These sobering statistics reinforce the fact that the simplest of training — remembering to fasten seat belts — can literally be a life saver. Recent industry statistics showed that of the 13 percent of drivers who were involved in a crash that were not wearing seat belts, the fatality rate was 55 percent.

If your company is involved in an automobile event where there was property damage, serious injury or loss of life the legal system is going to ask if you did your due diligence and did everything in your power to protect the driving public through proven training.

Fewer incidents also mean lower insurance modifiers and lower rates for companies.

“The only way to keep insurance costs down is to eliminate the number of events,” says Willis. “Even small events like backing into a pole can lead to lingering costs that build up over time.”

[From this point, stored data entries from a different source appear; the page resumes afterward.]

MACE-MPA-0 (machine-learned potential) gives Nb2CrN3 [No. 139] (remark: not the ground state) a ΔE_f of -0.8 eV/atom. DFT-PBEsol predicts that CrNiAs [P-62m] (+6.75% shear strain between [11-20] and [1-100]) has a D(E) averaged from about 0.2 eV below to about 0.2 eV above E_F of 0.536 states/eV per atom, a DOS spin polarization near E_F of 40.82 %, a largest local spin magnetic moment μ_spin of 2.797 μ_B, a strain energy E_s of 10.93 meV per atom and a shear stress τ of 4.234 GPa. In the lab, unstrained CrNiAs (P-62m) shows an ordered moment of 1.25 μB (powder, for Cr, neutron diffraction). HSE06@PBE gives a nanosheet of BiSbS3 a calculated band gap of 1.4 eV. RPBE gives Sr2HfTiO6 [P4/mmm] (+3% biaxial strain in the (001) plane) a strain energy E_s of 23.68 meV per atom and a direction-averaged in-plane stress σ_ip (positive for tension) of 8.788 GPa. DFT (LDA) predicts that cotunnite-type calcium difluoride (remark: doubtful: it includes the strain energy of another functional's geometry) has a ΔE_f of -4.3 eV/atom. Experimentally, CaF2 (fluorite, Fm-3m) has a formation enthalpy of -1215 kJ/mol (298 K). MACE-MPA-0 (machine-learned potential) predicts that ordered Mg0.4Zn0.6O [No. 160] has a c44 of 38.02 GPa. PBE+D3 gives LaCuSTe [P21/c] an average volume per atom of 23 Å³/atom. Measurements on it find a volume of 23.46 Å³/atom (153 K, diffraction). DFT (LDA) predicts that ordered Si2.5Ge0.5C2 [No. 119] has a D(E) averaged from about 0.2 eV below to about 0.2 eV above E_F of 0.141 states/eV per atom. DFT (LDA) predicts that Pb3Pd8Si [No. 187] has a D(E) averaged from about 0.4 eV below to about 0.4 eV above E_F of 0.486 states/eV per atom. PBE+D3(BJ) predicts that Al4B4N4As3P [No. 187] (under biaxial strain of +4.5% in the (0001) plane, other dimensions fixed) has a lowest zone-centre optic mode frequency (negative when imaginary) of 43.43 cm^-1. DFT-PBE predicts that Sc3AlN4 [Cmmm] has an average volume per atom of 11 Å³/atom. DFT-r2SCAN gives a sheet of ScTeCl an average nearest-neighbor distance ⟨d_NN⟩ of 2.453 Å, a separation of the outermost nuclei along the surface normal of 5.941 Å and a length of lattice vector a of 4.477 Å. DFT (LDA) predicts that MnNi [No. 166] (remark: doubtful) has a D(E) averaged from about 0.2 eV below to about 0.2 eV above E_F of 1.646 states/eV per atom and an average Fermi velocity of 2.829 10⁵ m/s. DFT-PBE predicts that antifluorite dimagnesium plumbide has an average volume per atom of 27 Å³/atom. Experiment gives it a volume of 26.62 Å³/atom (diffraction). DFT-PBE gives a sheet of PbSe a calculated lowest direct band-gap energy E_dir of 1.258 eV. DFT (LDA) predicts that Cd2PI [No. 156] (-1.6% (0001) biaxial strain) has an average volume per atom of 30 Å³/atom. DFT-PBE gives CsKH6SnO6 [No. 146] a ΔE_f of -1.3 eV/atom. DFT-PBE predicts that InZr3N4 [No. 221] (remark: doubtful: it includes the strain energy of another functional's geometry) has a ΔE_f of -1.1 eV/atom. rigid-ion Morse (force field) gives cubic BaSnO3 [Pm-3m] (-1.5% uniaxial strain along [110]) a lowest zone-centre optic mode frequency (negative when imaginary) of 138.0 cm^-1. DFT-r2SCAN gives PbMgF6 [No. 123] (P = 3 GPa) a D(E) averaged from about 0.2 eV below to about 0.2 eV above E_F of 0.283 states/eV per atom. PBEsol+D3(BJ) gives ordered Sn0.5Ge0.5O2 [No. 65] (+2% (001) biaxial strain) (remark: without LO-TO splitting) a maximum zone-center phonon frequency (no LO-TO splitting) of 745 cm^-1. DFT-PBE gives GaMg3P [No. 221] a compression modulus of 41 GPa. DFT-PBEsol gives a nanosheet of tungsten(IV) selenide (strained +1% along both in-plane axes) a lowest zone-centre optic mode frequency (negative when imaginary) of 173.5 cm^-1. DFT (LDA) gives GaAl3N4 [Pm] (Pm order with 42% unlike pairs) (remark: doubtful: it includes the strain energy of another functional's geometry) an energy measured from that of the Pm ordering with an unlike-pair fraction of 33% of -0.528 meV per atom. CHGNet 0.3.0 (machine-learned potential) gives NiFe3O6 [R3] a compression modulus of 108 GPa. DFT-PBEsol gives TiSiC2 [No. 156] an average volume per atom of 11 Å³/atom. DFT-PBEsol predicts that nickel [No. 225] (in the ferromagnetic phase) has an average volume per atom of 10 Å³/atom. As measured, Ni (Fm-3m) has a volume of 10.94 Å³/atom (293 K, diffraction). DFT-PBE predicts that ordered Sn0.5Si0.5O2 [No. 65] (-1.5% (001) biaxial strain) (remark: without LO-TO splitting) has a maximum zone-center phonon frequency (no LO-TO splitting) of 832 cm^-1. DFT (LDA) gives silver monoxide [No. 131] (+0.75% (001) biaxial strain) (remark: without LO-TO splitting) a maximum zone-center phonon frequency (no LO-TO splitting) of 509 cm^-1. DFT-PBEsol gives Al2PdLi [No. 225] (P = 5 GPa) a D(E) averaged from about 0.2 eV below to about 0.2 eV above E_F of 0.220 states/eV per atom, an average Fermi velocity of 10.74 10⁵ m/s, a Hill shear modulus of 67.70 GPa, a Young's modulus E in the Hill approximation of 174.0 GPa, a c11 of 176.7 GPa and a c12 of 114.2 GPa. vdW-DF predicts that CaF2-type cobalt disilicide (-1% (001) biaxial strain) has a lowest zone-centre optic mode frequency (negative when imaginary) of 292.8 cm^-1. DFT-PBE gives NiPt2TiSi4 [No. 6] (+1% (010) biaxial strain) an average volume per atom of 15 Å³/atom.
DFT results

Task: estimate the HSE06 hybrid DFT result for Cs2PoI6 in Fm-3m (+4.5% biaxial strain in the (110) plane).
Answer: calculated band gap 2.32 eV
Calculated properties

With MACE-MPA-0 (machine-learned potential), we obtain for BaSb2Th (R-3m) a formation energy from the elements of -1.0 eV atom⁻¹.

DFT results

DFT (r2SCAN) run on Sc5Ni2In4 (Pbam) finished: ΔH_f = -0.59 eV atom⁻¹
DFT (r2SCAN) run on MoMnGaN (P-3m1) finished: ΔH_f = -0.31 eV atom⁻¹
DFT (r2SCAN) run on KTi(CO3)(PO4) (P2_1) finished: ΔH_f = -2.42 eV atom⁻¹
DFT (r2SCAN) run on SrAl2Ge2 (P-3m1) finished: ΔH_f = -0.49 eV atom⁻¹
r²SCAN+rVV10 run on Rb3YAs2S8 (P2_1) finished: ΔH_f = -1.10 eV atom⁻¹
r²SCAN+U run on MgCo2(PO4)2 (C2/c) finished: ΔH_f = -2.30 eV atom⁻¹
DFT (r2SCAN) run on TaNbVMo (F-43m) finished: ΔH_f = -0.08 eV atom⁻¹
DFT (r2SCAN) run on InRhPuO6 (P-31c) finished: ΔH_f = -1.93 eV atom⁻¹
DFT (r2SCAN) run on Ti6NiPd5 (C2/m) finished: ΔH_f = -0.50 eV atom⁻¹
DFT (r2SCAN) run on Rh2InSi2 (I4/mmm) finished: ΔH_f = -0.62 eV atom⁻¹
DFT (r2SCAN) run on Dy3CoGaSe7 (P6_3) finished: ΔH_f = -1.54 eV atom⁻¹
DFT (r2SCAN) run on MgNiAl4 (Cmcm) finished: ΔH_f = -0.25 eV atom⁻¹
r²SCAN+rVV10 run on (H3O)Br·2H2O (P1) finished: ΔH_f = -0.96 eV atom⁻¹
DFT (r2SCAN) run on LaY2S4 (Cmcm) finished: ΔH_f = -2.44 eV atom⁻¹
r²SCAN+rVV10 run on K3Pu3VS8 (R-3m) finished: ΔH_f = -1.76 eV atom⁻¹
DFT (r2SCAN) run on CoIrZn6 (Pmm2) finished: ΔH_f = -0.12 eV atom⁻¹
DFT (r2SCAN) run on NpBeP (P6_3/mmc) finished: ΔH_f = -0.95 eV atom⁻¹
DFT (r2SCAN) run on CaLuCuSe3 (Cmcm) finished: ΔH_f = -1.69 eV atom⁻¹
DFT (r2SCAN) run on Mn5Sb4 (I4/m) finished: ΔH_f = -0.14 eV atom⁻¹
r²SCAN+rVV10 run on BaY2Cl8 (C2/c) finished: ΔH_f = -2.77 eV atom⁻¹
r²SCAN+rVV10 run on Na2AmSe3 (C2/m) finished: ΔH_f = -1.42 eV atom⁻¹
r²SCAN+rVV10 run on AgBSe2 (P-1) finished: ΔH_f = -0.03 eV atom⁻¹
DFT (r2SCAN) run on SrNdAgS3 (C2/m) finished: ΔH_f = -1.84 eV atom⁻¹
DFT (r2SCAN) run on Ti2Co (Cmcm) finished: ΔH_f = -0.19 eV atom⁻¹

Establishing and maintaining a good driver safety program as part of your company’s overall safety protocols can also make your company a more attractive place to work for prospective and current employees.

“A company that is committed to working to ensure a safe workplace on all fronts is going to draw like-minded employees and that is a benefit for everyone,” adds Willis.

Midyett echoes Willis’ comments saying a loss event can drain a company’s financial resources and put undue pressure and stress on employees.

“Taking the right steps to protect employees, customers and the general public with safe driving education is the responsibility of the company,” says Midyett. “The factors that cause losses will stay constant but continuous reinforcement of the basics will go a long way to achieving better driving practices.”